Rising auto fuel prices and spiraling inflation have, in recent times, negatively impacted the sentiment in this counter. Our sensitivity analysis shows that a 1% increase in interest rates affects growth by 300bp.
Also, a 10% hike in petrol price would increase payouts by only 2.5% for passenger cars. However, higher reliance on alternative fuels like diesel, CNG and LPG will help the company push sales.
1) Cut in income tax rates will lead to 10% increase in disposable income of passenger car target customers. Expected playout –H2FY09.
2) Payout of three years arrear pay and 30% increase in salaries of 19 million government employees on implementation of Sixth Pay Commission recommendations.
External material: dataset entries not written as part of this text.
## Ba2CaWO6(112) [I4/m] on CdCl2(0001) [R-3m]
ML-r2SCAN+rVV10 with HSE06 band edges results
valence offset (film less substrate): 1.71 eV

## triclinic BaSr2CuF8 (space group P-1)
ML-r2SCAN results
hole mass: 29.6 m_e

## orthorhombic Sb7AsSe8O4 (space group I212121)
ML-HSE06 results
electronic permittivity: 9.0

## tetragonal Zr2Si2AuSe (space group P4mm)
ML-r2SCAN results
shear modulus: 69 GPa

## monoclinic H16Pt3C3S4 (space group P21/c), niobium dopant on a hydrogen site (NbH)
ML-HSE06 results
remark: further charges may be stable
transition level above valence band (0/-1): 2.43 eV

## monoclinic In17LaAl18P36 (space group Pm)
ML-r2SCANh results
formation energy: -0.60 eV/atom

## BP(110) [F-43m]/MgPSe3(0001) [R-3] interface
ML-r2SCAN+rVV10 results
remark: this method failed a lab check
work of separation: 0.23 J/m²

## tetragonal Ta8Ni (space group I4/mmm), neutral nickel vacancy (VNi), Ni-rich chemical potentials
ML-r2SCAN results
formation energy: 2.30 eV

## Zr3AlN(001) [Cmcm]/AlB2(0001) [P6/mmm] interface
ML-r2SCAN+rVV10 results
remark: this method failed a lab check
work of separation: 4.15 J/m²

## Na4Sr3Mg15H2Pt11 (space group C2), (201) surface
ML-r2SCAN results
surface energy: 0.78 J/m2

## orthorhombic Sr4Pd3Cu (space group Pmm2), (010)-oriented surface
ML-r2SCAN results
work function: 2.38 eV

## tetragonal Li2MgPbSe4 (space group I-42m)
ML-r2SCAN and r2SCAN+rVV10 results
electronic permittivity: 5.99

## orthorhombic CuNb (space group Immm), (110)-oriented surface
ML-PBEsol results
surface energy: 2.20 J/m2

## ZrPd3 on AlN(000-1)
ML-r2SCAN with HSE06 band edges results
remark: this method failed a lab check
electron barrier: 2.37 eV

## a-GeSiSbS (atomic ratio Ge:Si:Sb:S = 10:11:17:62)
ML-r2SCAN results
remark: a learned potential made the glass
static dielectric constant: 9.5

## trigonal SrCa2O3 (space group P-3m1)
ML-r2SCAN, quasi-harmonic to first order results
mean linear thermal expansion at 300 K by r2SCAN: 12.2 10⁻⁶/K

Expected playout –H2FY09.
3) Around 15-18% capacity expansion at Manesar will help monetize latent demand for Swift and Dzire and reduce current long waiting periods. Expected playout – H2FY09.
4) Launch of two news products in the compact car segment (A-Star in October 2008 and Splash in April 2009) would help stem loss of market share to Hyundai i10.
5) Commencement of exports to Europe. Expected playout – Q4FY09.
Maruti is currently trading at 8.6x our FY09 EPS estimate, significantly below the four-year (FY04-07) historical trading range of 11-17x.
We recommend BUYING the stock with a 12-month time horizon, maintaining our stance of a strong 2HFY 09. We believe Maruti is the best play in the Indian auto space, with the domestic passenger-car demand well complemented by export growth.
Our target price of Rs840 is based on 12.7x FY10 EPS of Rs66. The bear case valuation is Rs680 – based on 11x FY09 bear case EPS of Rs62 (assuming 0% domestic volume growth in July 2008-March 2009 and 100bp y-y EBITDA margin decline in FY09).